**Excerpt provided**
Wednesday, May 28, 2014

Essay-marking software gives high marks for gibberish, U.S. expert warns Alberta

This was written by Andrea Sands who is a journalist with the Edmonton Journal. Sands tweets here. This post was originally found here.

by Andrea Sands

Alberta Education should not allow high-stakes Grade 12 diploma exams to be marked by computer because today’s essay-marking software is terribly flawed, says a retired Massachusetts Institute of Technology (MIT) professor and writing-assessment expert.

Les Perelman has been an outspoken critic of automated essay marking and worked with MIT students to invent computer software called BABEL (Basic Automatic B.S. Essay Language Generator), designed to trick today’s essay-scoring programs. BABEL generates gibberish essays which, nonetheless, get high marks from so-called “robo graders.”

“I realized very early on that machine grading of writing really is, essentially, impossible,” Perelman said from Massachusetts.

“I can guarantee you, smart 18-year-olds will try to trick it. If they find out it favours certain things like word length, obscure words and pretentious language, then that is exactly what is going to be probably taught in schools.”

Last fall, Alberta Education paid U.S. company LightSide $5,000 to do a feasibility assessment on whether computers could accurately mark Grade 12 diploma-exam essay questions. Every year, about 190,000 Alberta students write the exams, worth 50 per cent of a student’s final mark.

The LightSide report concluded its software could reliably grade student essays and, in the test analysis, did so more accurately than teachers.

Perelman said the report is “fudging” because of the way data was analyzed and because there’s not enough information and explanation in the report. “I’m a pro at this and there were tables I could not understand.”

Computers can’t analyze meaning and essay-grading software usually inflates grades for essays that are longer and use uncommon words — “egregious” instead of “bad,” or “plethora” instead of many, Perelman said.

“They’re counting word length, or they’re counting types of words, or they’re counting sentence length, or they’re counting connective words like ‘consequently,’ ‘moreover,’ things like that, that show cohesion. But all those things are very mechanical.”

**Task to carry out**
List the four things that, according to Perelman's last quotation in the article on essay-marking software, "They're counting".

**Data segment**
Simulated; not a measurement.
{"formula": "Cs2GeBr5F", "space_group": "I4mm", "property": "refractive index and optical absorption", "method": {"name": "r²SCAN+rVV10 by independent particles, moved to HSE06's gap, without excitons, local fields, phonons or spin–orbit coupling", "program": "dft", "known_error": "In our tests on 54 crystals with direct gaps over 1.2 eV, it missed the refractive index measured below the gap by 3% on average, while Abbe numbers were about a quarter too high, and absorption near the edge was often only half the measured."}, "notes": ["The onsets share the error of HSE06's gap. In our tests on 31 oxides and halides of Zn, Cd, Ga, In, Ge, Sn or Sb, HSE06's gap was nearly always narrower than the measured one, by 0.55 eV on average.", "The remaining notes are on the crystal's structure and ground state.", "The gap of a halide in r²SCAN+rVV10 is typically 25 to 35% too narrow, by our tests."], "values": {"refractive_index_at_long_wavelengths": 1.84, "electronic_permittivity": 3.38, "refractive_index_at_589_nm": 1.91, "refractive_index_at_589_nm_by_polarisation": {"across c": 1.92, "along c": 1.88}, "birefringence_at_long_wavelengths": 0.04, "birefringence_at_589_nm": 0.041, "abbe_number": null, "onset_of_direct_absorption_at_1_per_μm_eV": 2.72, "onset_above_band_gap_eV": 0.41, "onset_of_direct_absorption_at_10_per_μm_eV": 3.49, "direct_absorption_at_589_nm_per_μm": 0, "efficiency_of_an_ideal_solar_cell_0.5_μm_thick_by_direct_absorption_percent": 7.9}, "structure": {"cell": {"a": 7.458, "c": 10.499}, "sites": [["Cs", "4b", 0, 0.5, 0], ["Ge", "2a", 0, 0, 0.2505], ["Br", "2a", 0, 0, 0.0122], ["Br", "8c", 0.2367, 0.2367, 0.2522], ["F", "2a", 0, 0, 0.4211]], "relaxed_in": "r²SCAN+rVV10", "starting_structure": "a calculated one from the Alexandria database"}, "ground_state": {"method": "r²SCAN+rVV10", "program": "dft", "energy_above_hull_meV_per_atom": 30, "magnetic_order": "none"}, "notes_on_the_results": {"notes": ["Every transition is moved up by 0.76 eV, which makes the least direct gap 2.31 eV, as in HSE06. That is also its band gap.", "The transition across r²SCAN+rVV10's least direct gap, at Γ, is forbidden or nearly so: its Kane energy 2|p|²/m is under 0.01 eV. The first transition at that point whose mean Kane energy is 1 eV or more lies 2.86 eV higher.", "Direct absorption that is under 1 per μm, but can still matter in a thick piece, begins at the least direct gap of 2.31 eV.", "Some polarisation reaches 1 per μm at 2.62 eV, and at 2.84 eV all of them do, a spread of 0.22 eV. By axis, it is first reached at 2.62 eV across c and 2.84 eV along c.", "Up to 9 eV, the mean ε₂, smoothed by 0.1 eV, has 5 peaks, of which the lowest in energy and the most prominent are 1.3 at 3.6 eV, 1.4 at 6.0 eV, 4.4 at 7.9 eV and 5.1 at 8.8 eV.", "The mean index rises by 0.0944 from 656 to 486 nm, for an Abbe number of 9.6, which doesn't count, since the crystal absorbs at or near those wavelengths.", "Sunlight (AM1.5G) offers 8.8 mA/cm² above the band gap of 2.31 eV, of which a film 500 nm thick on a mirror, with no reflection at its front, absorbs 4.3. With only the radiative loss of a perfect absorber with that gap, a film's efficiency would be 7.9%."]}, "run_times": {"this_property": ["HSE06 single point with band energies (9 atoms, 3×3×3 k-mesh, bands at 3 k-points): 16 s on 16 vCPUs (Intel Xeon).", "r²SCAN+rVV10 single point with independent-particle optics (9 atoms, 75 k-points, 88 bands, k·p interpolation between the k-points): 67 s on 4 vCPUs (Intel Xeon).", "r²SCAN+rVV10 single point with independent-particle optics (9 atoms, 75 k-points, 1 k-point for the optics, 19 empty bands): 46 s on 4 vCPUs (Intel Xeon).", "Together these used 12 vCPU-minutes."]}}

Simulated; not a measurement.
{"formula": "SrCd2Ga2", "space_group": "I4/mmm", "property": "Bader charges", "method": {"name": "r²SCAN, with Bader's analysis of the density", "program": "our DFT code", "known_error": "In our tests on over 100 crystals, our DFT code's and VASP's mean charges of an element differed by 0.01 e in the median, and by about 0.3 e at most, in perchlorates, where our DFT code's match a calculation with all the electrons."}, "notes": ["A Bader charge is not an oxidation state: in a salt it's usually smaller, and in an alloy it also counts how the atoms share the space.", "Our own script averages the atoms' charges, and gives any maximum of the density on a bond between two like atoms of a non-metal or metalloid to those atoms.", "Electrons between the atoms, as in an electride, count as an atom's unless the density has a maximum there."], "structure": {"cell": {"a": 4.54, "c": 11.35}, "sites": [["Sr", "2a", 0, 0, 0], ["Cd", "4d", 0, 0.5, 0.25], ["Ga", "4e", 0, 0, 0.3906]], "relaxed_in": "r²SCAN", "starting_structure": "a calculated one from the Materials Project"}, "values": {"mean_charges_e": {"Sr": 1.39, "Cd": -0.18, "Ga": -0.51}, "mean_basin_volumes_Å3": {"Sr": 20.4, "Cd": 24.3, "Ga": 24.0}}, "ground_state": {"method": "r²SCAN", "program": "our DFT code", "energy_above_hull_meV_per_atom": 0, "magnetic_order": "none"}, "run_times": {"this_property": ["Our DFT code, r²SCAN single point with Bader charges (5 atoms, 864 k-points): 15 s on 4 vCPUs (AMD EPYC)."]}}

**Exercise result**
- word length
- types of words
- sentence length
- connective words like "consequently" and "moreover"